Ghada Amer’s Sensual Ceramics
Famous for her provocative threaded canvases, the Egyptian-born artist embraces pottery with the same edgy spirit
Ghada Amer is best known for her iconic and usually colorful embroidered “paintings” on canvas, which have been featured in internationally acclaimed exhibits such as the Venice, Sydney, and Whitney biennials, and in a well-received solo show at the Brooklyn Museum in 2008. But over the past two years, the artist has spent countless hours in the dusty rooms of Greenwich House Pottery, which has been introducing New Yorkers to clay since 1909. The storied ceramics school created a special two-year residency just for Amer, after she showed promise in private classes. “I almost gave up at one point!” recalled the Cairo, Egypt-born artist. “For months, every single piece I made was cracked! Half of what I made ended up in the garbage.”
Even with its steep learning curve, Amer called ceramics a “wonderland” for her. Set on a charming tree-lined street in New York’s West Village, Greenwich House is where Amer created most of the recent work she’s been displaying, with her longtime New York gallerist, Tina Kim, and at a solo show last spring at Kewenig, the established Berlin, Germany, gallery. Amer showed pottery in 2015 at her first commercial exhibit in the Arab world in 20 years, at the inaugural show, titled Earth. Love. Fire., at the Leila Heller Gallery in Dubai, United Arab Emirates. “Ceramics are at once a real departure and also a seemingly natural extension of her previous body of work,” said Shiva Balaghi, the curator. The title references both the process of working with clay and Amer’s newfound passion for it. Clay appeals to Amer for some of the same reasons working with thread originally did.

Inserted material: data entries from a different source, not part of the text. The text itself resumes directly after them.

## Al (100) (Fm-3m)/NaYS2 (10-14) (R-3m)
ML-r²SCAN+rVV10 results
remark: this method failed a lab check
work of separation: 0.6 J/m²

## monoclinic Ag2TaNbO6 (P2, #3)
ML-HSE06 results
estimated band gap: 3.3 eV

## orthorhombic AlCr8N11 (Cmcm, #63)
ML-r²SCAN, quasi-harmonic to first order results
mean linear thermal expansion at 300 K by r2SCAN: 6 10⁻⁶/K

## Hf3AlN (001) (Cmcm) on Na2Se (111) (Fm-3m), coincidence cell 2
ML-r²SCAN+rVV10 with HSE06 band edges results
remark: this method failed a lab check
electron barrier: 0.1 eV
formula, space group, method, spacing between the uppermost valence band and the next one of like spin [eV]
TlNpSn2Cl8, P-1, ML-r²SCAN+rVV10, 0.06
Cs4MnSbCl12, P4/mmm, ML-r²SCAN+U+rVV10, 0.81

“The history of painting was invented by men,” she said. “So I wanted to work with a medium that was more associated with women,” she added, switching between English and French. The variety of clays and kilns, the colors, the varied slips and glazes, the drying process all required weeks of diligent experimentation. As with her paintings—she is represented by Cheim & Read in New York—Amer uses images from pornography to tackle the traditionally oppositional dichotomies of feminine vs. masculine, art vs. craft, and East vs. West.
In the ceramics, figures in various states of (likely feigned) ecstasy or invitation adorn ceramic plates she shaped by hand. Figures are also painted on both sides of sculptures that fold onto themselves like clay blankets. Amer is counting the days until she can return to the kiln for a second residency at Greenwich House in 2017. Meanwhile, revealing in public her explorations of this new medium meant that Amer’s emotions have been running high. “I feel happy and anxious at the same time!” she explained. But nowadays she is thrilled to have her new body of ceramics work seen and, she hopes, understood, as her fragile objects make their way around the world.